Wilkes Art Gallery in North Wilkesboro, NC, Offers Works by Mary-Ann Prack

The Wilkes Art Gallery in North Wilkesboro, NC, will present the exhibit, Figures and Faces - In the Abstract, featuring drawings, paintings and sculpture by Mary-Ann Prack. The exhibit will be on view from July 13 through Aug. 18, 2007.

Mary-Ann Prack is the essence of a complete artist. Her background in the arts really began over a century ago with the creation of an architectural design firm in Pittsburgh, PA, by her grandfather. Prack & Prack, A & E, became the quiet start of an iconic architectural, engineering, interiors, and fine art family tradition that has spanned three generations, two countries, includes several different Prack families and lives on today in the art work of Prack and her siblings.

Prack's early life in Ontario, Canada, was dominated by art and design. She chose to study, first painting and drawing, and later sculpture as she grew up. Prack started exhibiting her sculpture while studying at Florida Atlantic University. She also worked with her husband, Bill Maler, on many design commissions for major corporate projects in Fort Lauderdale, FL.

During the 1980s, Prack concentrated totally on developing hand-built ceramics as a sculpture medium; exhibiting her work in a broad range of indoor and outdoor venues. Though she uses ceramics as a material, she does not follow the potter's vessel concept but blazes her own path with clay as a pure sculpture medium; hand-building each piece using stoneware clay slabs, carved line work/textures, and glazes, colors, or stains with a painter's approach to surface treatments.

In 1994, Prack and her family moved to Jefferson, NC. She has fully matured her artistic style into an instantly recognizable abstract expressionist form that continues to gather awards and commendations from critics.

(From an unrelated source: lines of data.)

DFT results

GaIrHf (#216) / r2SCAN / mean nearest-neighbour distance: 2.657 Å / lattice parameter a: 6.136 Å / average nearest-neighbor distance at the 4-coordinate Ga site: 2.657 Å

Simulation summary

With MACE-MPA-0 (machine-learned potential), we obtain for tetragonal ScZrAuZn (space group P4mm) (remark: without LO-TO splitting) a maximum zone-center phonon frequency (no LO-TO splitting) of 196 cm^-1. With HSE12, we obtain for MnRuRhGe (space group F-43m) (remark: without LO-TO splitting) a maximum zone-center phonon frequency (no LO-TO splitting) of 270 cm^-1.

According to r2SCAN with the gap of G₀W₀@r2SCAN, with independent particles, the magnesium palladium fluoride MgPdF$_6$ (space group R-3) (gap: G0W0, wavelength: 193, period: 100, width: 30, height: 150) has a real part of the film's complex refractive index at 193 nm of 1.80 and a 193 nm k value of the film of 0.22.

Calculated properties

formula  symmetry  method  remark  energy of mixing from Cu3TaTe4 and Cu3TaSe4 in the P-43m structure [meV/atom]
Cu3TaTe2Se2  Cmm2  LDA (VWN)  doubtful: it includes the strain energy of another functional's geometry  1.427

DFT results

crystal & case & theory & remark & result \\
\hline
HNMe2 adsorbed on Si(111), with one CH3 on each top Si atom & not dissociated, surface concentration 0.87E14 cm-2 & r²SCAN+rVV10 & - & shortest non-bonded adsorbate N to surface H distance 2.60 Å \\
Sn(NMe2)4 adsorbed on Si0.5Ge0.5(100)-(2×1), with one H on each dimer atom & not dissociated, surface concentration 0.82E14 cm-2 & r²SCAN+rVV10 & one random arrangement of the alloy; at best metastable, as a reacted form is lower in r2SCAN+rVV10 & shortest non-bonded adsorbate N to surface H distance 2.45 Å \\
NH3 on 4H-polytype SiC(0001) whose top Si atoms each carry one H & not dissociated, surface concentration 1.02E14 cm-2 & r²SCAN+rVV10 & - & shortest non-bonded adsorbate N to surface H distance 2.81 Å; maximum change in N–H bond length upon adsorption 0.001 Å \\
HNMe2 adsorbed on amorphous SiO2 with 4.1 Si-CH3 per nm² & coverage 0.69 per nm², intact & r²SCAN+rVV10 & one small patch, and a learned potential made the glass & shortest non-bonded adsorbate N to surface H distance 2.54 Å \\
NF3 adsorbed on hydroxylated α-Al2O3(0001) with 15.3 × 10¹⁴ bridging OH per cm² & not dissociated, surface concentration 0.73E14 cm-2 & r²SCAN+rVV10 & - & shortest non-bonded adsorbate N to surface H distance 2.44 Å; maximum change in F–N bond length upon adsorption 0.006 Å \\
Calculated properties

At the DFT-HSE06 level, AlBN2 (No. 115) (biaxially strained by +1.5% in the (110) plane) shows a theoretical E_g^dir of 4.443 eV.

Computed values

hexagonal lanthanum(III) oxide (P-3m1), point defect V_{O}, charge -2, spin 1, on the O site with 4 La at a mean 2.39 Å, about C3v symmetry, nucleus: La with 6 O at 2.37 to 2.85 Å, 3.75 Å from the atom with the most spin, mean of 3 alike / DD-PBE0 on HSE06 geometries (remark: hardly checked against measurements for such a metal; the orbital term is left out, and may be large; the isotropic part lacks core polarization) / ¹³⁹La isotropic hyperfine coupling constant 26.1 MHz / lanthanum-139 axial hyperfine parameter b (with A∥ = a + 2b) -7.12 MHz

DFT results

| Compound | Space group | Method | Result |
|---|---|---|---|
| Nb$_3$MnFe$_2$ intermetallic | No. 123 | rSCAN | magnetic moment 0.38 μB/atom |
| pyrochlore Ru$_2$Lu$_2$O$_7$ | - | DFT (LDA) | density of states N(E) averaged over approximately E$_F$ ± 0.4 eV 0.749 states/eV per atom; spin polarization around the Fermi energy -10.87 %; maximum local spin moment 0.359 μ_B |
DFT results

Ru2Ge3 [P-4c2] by revTPSS -> E_f -0.42 eV atom⁻¹
orthorhombic Lu7CsSe11 [Cmce] by r2SCAN+rVV10 -> volume per atom 27.9 A^3/atom; vs expt.: volume 28.19 Å³/atom (293 K, diffraction)
A15 Mo3Si [Pm-3n] by optB88-vdW -> volume per atom 14.8 A^3/atom; vs expt.: volume 14.61 Å³/atom (diffraction)
A15 AuTi3 by revPBE+D3 -> E_f -0.40 eV atom⁻¹
alpha-BeCl2 [Ibam] by optB88-vdW -> volume per atom 21.7 A^3/atom; vs expt.: volume 22.58 Å³/atom (diffraction)
cubic Ir2Ce [Fd-3m] by r²SCAN -> net spin moment 0.14 μ_B/atom
rock-salt TaC [Fm-3m] by rVV10 -> E_f -0.50 eV atom⁻¹; vs expt.: formation enthalpy -144.1 kJ/mol (298 K)
CaCl2-type CaBr2 [Pnnm] by B3LYP -> computed energy gap 5.91 eV
CdTe by GGA-PBE -> computed direct band gap 0.59 eV; vs expt.: band gap 1.44 eV
euclase (BeAlSiO5H) by PBE+D3 -> volume per atom 8.8 A^3/atom; vs expt.: volume 8.67 Å³/atom (diffraction)
antifluorite Li2Te by GGA-PBEsol -> volume per atom 22.4 A^3/atom; vs expt.: volume 22.93 Å³/atom (diffraction)
orthorhombic Fe7C3 [Pnma] by revPBE+D3 -> isotropic shear modulus 107 GPa, E (polycrystalline average) 283 GPa, orientation-averaged Poisson's ratio 0.321, elastic tensor component C11 391 GPa, elastic tensor component C12 182 GPa, elastic tensor component C13 191 GPa
In [I4/mmm] by DFT-LDA -> bulk modulus 50 GPa; vs expt.: bulk modulus 39.6 GPa (isothermal)
Ag3CuS2 [I41/amd], on the r2SCAN structure by r2SCAN0 -> computed energy gap 1.89 eV; vs expt.: band gap 1.05 eV (jalpaite, 298 K, direct)
AlB2-type ErSi2 by HSE -> volume per atom 18.5 A^3/atom
La3Si2 [P4/mbm] by vdW-DF3-opt2 -> net spin moment 0.00 μ_B/atom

Simulation summary

SiSSe [Cmmm], at 2 GPa by rev-vdW-DF2 => softest optical mode frequency at q = 0 (negative if unstable) 59.62 cm-1
ordered In$_{0.25}$Al$_{0.75}$P$_{0.25}$As$_{0.75}$ [Pmm2], [010] axis strained by -3%, remaining dimensions unchanged by r²SCAN+D3(BJ)-ATM => softest optical mode frequency at q = 0 (negative if unstable) 57.76 cm-1, one-third of the trace of the high-frequency dielectric tensor 8.548, direction-averaged n(0) 2.924
TiCoZn [Cmcm] by r2SCAN => softest optical mode frequency at q = 0 (negative if unstable) 110.2 cm-1
ordered Cd$_{0.5}$Zn$_{0.5}$Al$_{2}$O$_{4}$ [F$\bar{4}$3m] by PET-OMAD-S (machine-learned potential) => softest optical mode frequency at q = 0 (negative if unstable) 152.7 cm-1, orientation-averaged phonon thermal conductivity at room temperature 10.16 W m⁻¹ K⁻¹, Tr(κ$_{L}$)/3 at room temperature with zero isotopic mass variance 10.35 W m⁻¹ K⁻¹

Simulation summary

At the PBEsol+DMFT level, ZrTi2Pd4Sb4 [I-42m] shows a theoretical band gap of 0.63 eV.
1. HfFeCo4 (F-43m): r2SCAN K0 190 GPa
2. Ti5Tl (Cmmm): r2SCAN K0 109 GPa
3. Sr3Cu2Si3 (Cmcm): r2SCAN K0 55 GPa
4. PrGeO (R-3m): r2SCAN K0 97 GPa
5. Ho4MgS7 (C2/m): r2SCAN+rVV10 K0 79 GPa
6. Fe7Al3 (C2/m): r2SCAN+rVV10 K0 154 GPa
7. ZrVN (P4/nmm): r2SCAN K0 233 GPa
8. Sc4GeTe3 (P2/c): r2SCAN K0 67 GPa
9. Co7Ge (Pmm2): r2SCAN K0 206 GPa
10. Mg2PtGa (P63/mmc): r2SCAN K0 97 GPa
11. PbTi2O6 (C2/m): r2SCAN K0 160 GPa
12. Cu2FeGeS4 (I-42m): r2SCAN K0 83 GPa
13. MgRu2O6 (P42/mnm): r2SCAN K0 203 GPa
14. Ba4ZrO6 (R-3c): r2SCAN K0 83 GPa
15. Ni3Zn5 (Cmmm): r2SCAN K0 148 GPa
16. Sc3RuC4 (Immm): r2SCAN K0 193 GPa
17. MoFeSi (Pnma): r2SCAN K0 207 GPa
18. zircon-type LuCrO4: r2SCAN+U K0 149 GPa
19. NbPt6Ga (P4/mmm): r2SCAN K0 249 GPa
20. Cu4CdZnSn2S8 (P-42m): r2SCAN K0 74 GPa
21. Ba2Ca(BO3)2 (C2/m): r2SCAN K0 86 GPa
22. Co3Se8 (R-3): r2SCAN K0 81 GPa
23. RbV4O10 (C2/m): r2SCAN K0 67 GPa
24. Ca4MgZn(AsO4)4·4H2O (P-1): r2SCAN K0 86 GPa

About the body of work exhibited at the Wilkes Art Gallery, Prack writes, "My background includes three generations of family artist tradition encompassing sculpture, painting, and architecture. From this foundation I have developed artwork that transforms my personal vocabulary of form, color, line and texture into what are for me spirited, serious and elegant abstractions of the human form. I treat the figure, and especially the face as a multi-dimensional "tabula rasa", to be filled with hidden gestures, emotions and subconscious thoughts made more visible by my personal interpretations, but still far from transparent and in need of subjective interpretation by the viewer. Thus, my work stems from an intuitive source rather than a response to social trends and movements, moral causes or political statements. My subjects are vehicles which connect my inner spirit to a tangible artwork that has its own individual presence, spirit, timelessness and mystery."